TAMPA, FL - AUGUST 29: Senate Republican Candidate, Texas Solicitor General Ted Cruz speaks at the ‘Patriots for Romney-Ryan Reception’ on August 29, 2012 in Tampa, Florida. Former Massachusetts Gov. Former Massachusetts Gov. Mitt Romney was nominated as the Republican presidential candidate during the RNC, which is scheduled to conclude August 30. (Photo by Tom Pennington/Getty Images) Photo by Tom Pennington/Getty Images

Incoming Sen. Ted Cruz, a Cuban-American Republican, dazzled the American Principles Project last night with a campaign-style speech about conservative revival. (I say “campaign-style” because some of the lines that impressed reporters – “it took Jimmy Carter to give us Ronald Reagan” – have been in Cruz speeches since at least 2010, when these lines made more sense.) Elise Foley found the right lede:

“You want to know why Barack Obama won 71 percent of the Hispanic vote? Tone on immigration contributed, but I think far more important was ‘47 percent,’” Cruz said.. “everyone, if you put a camera in their face all day long, will say something poorly” – it was that Republicans were unable to show that the party doesn’t think those Americans want to improve their economic standing.

Sounds great! Like Bobby Jindal, like everyone else who chucked Mitt Romney out of a moving car this month, Cruz is saying that the Republican agenda is perfectly fine and popular, but Romney himself lost people by talking about the “47 percent.” The problem, as it pertains to Hispanic votes, is that it isn’t true. On August 22, two weeks before the “47 percent” tape was leaked by Mother Jones, the NBC/Univision poll checked how Romney was doing with Hispanics.
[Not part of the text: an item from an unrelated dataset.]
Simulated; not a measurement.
{"formula": "Nd3Ga5O12", "space_group": "Ia-3d", "property": "effective masses", "method": {"name": "r²SCAN without spin–orbit coupling or phonons, as the bare bands' conductivity masses, averaged over each edge's carriers at 300 K", "program": "Our DFT code and BoltzTraP2 26.3.1"}, "notes": ["The distance to the next band is the least at one k-point, among the states within 0.1 eV of the edge.", "Real 4f levels, which are left out, can lie within the gap, and then take the place of a band edge.", "The remaining notes are on the crystal's structure and ground state.", "Nd is calculated as trivalent, with its 4f electrons held in the core, so their moment and levels are left out. Its PAW file is pslibrary's, regenerated with an added f projector that was set by agreement with VASP.", "The gap in r²SCAN is usually too narrow, but the 4f levels that are left out, above all Pr's and Tb's, can really lie inside a wide gap, and make the real one narrower still."], "caution": "Some of these results are doubtful; see the notes after them.", "values": {"electron_mass_mₑ": 0.35, "electron_density_of_states_mass_mₑ": 0.34, "effective_density_of_conduction_states_at_300_K_per_cm3": 5.1e+18, "conduction_bottom_at": "Γ", "distance_to_the_next_conduction_band_eV": 0.8, "hole_mass_mₑ": 7.5, "hole_density_of_states_mass_mₑ": 11, "effective_density_of_valence_states_at_300_K_per_cm3": 9.3e+20, "valence_top_at": "Γ", "distance_to_the_next_valence_band_eV": 0.0}, "structure": {"cell": {"a": 12.53}, "sites": [["Nd", "24c", 0.125, 0, 0.25], ["Ga", "16a", 0, 0, 0], ["Ga", "24d", 0.375, 0, 0.25], ["O", "96h", 0.0304, 0.0519, 0.6483]], "relaxed_in": "r²SCAN", "starting_structure": "a calculated one from the Materials Project"}, "ground_state": {"method": "r²SCAN", "program": "our DFT code", "energy_above_hull_meV_per_atom": 0, "magnetic_order_without_4f_moments": "none"}, "notes_on_the_results": {"notes": ["Three bands meet at the valence top, to within 5 meV."], "on_the_method": {"known_error": "We have no test on bands as narrow as its holes', whose masses depend strongly on the functional, and whose real carriers often hop as small polarons."}}, "run_times": {"this_property": ["Our DFT code, r²SCAN single point with band energies, 7 runs (80 atoms, 3×3×3 k-mesh): from 11 s (bands at 8 k-points) to 5.7 min (bands at 320 k-points) on 16 vCPUs, summing to 14 min.", "BoltzTraP2, band interpolation and Boltzmann transport (80 atoms, 29 bands, 138 irreducible k-points): 5 s on 4 vCPUs (AMD EPYC).", "Together these used 3.6 vCPU-hours."]}}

Terribly!

Hispanics, the largest-growing segment of the U.S. population over the past decade, said they preferred Obama over Romney in the presidential race, 63 to 28 percent.

That margin has been relatively consistent since May when the poll started sampling additional Latino interviews. It’s also, though, far below the stated Romney campaign goal of winning 38 percent of the Hispanic vote.

Romney’s eventual share of the Hispanic vote was just one point lower than that – 27 percent. The recipe for his failure was immigration and economic policy, not any later gaffes.

But it’s important for Cruz to say this. The new Congress will include two Hispanic Republican senators, both Cuban. Marco Rubio is running around arguing that the GOP can only be saved with immigration reform. Cruz is telling them not to worry. So far, when either man speaks, the first reaction is “gee, how right he is – he should run for president!” Which isn’t very clarifying.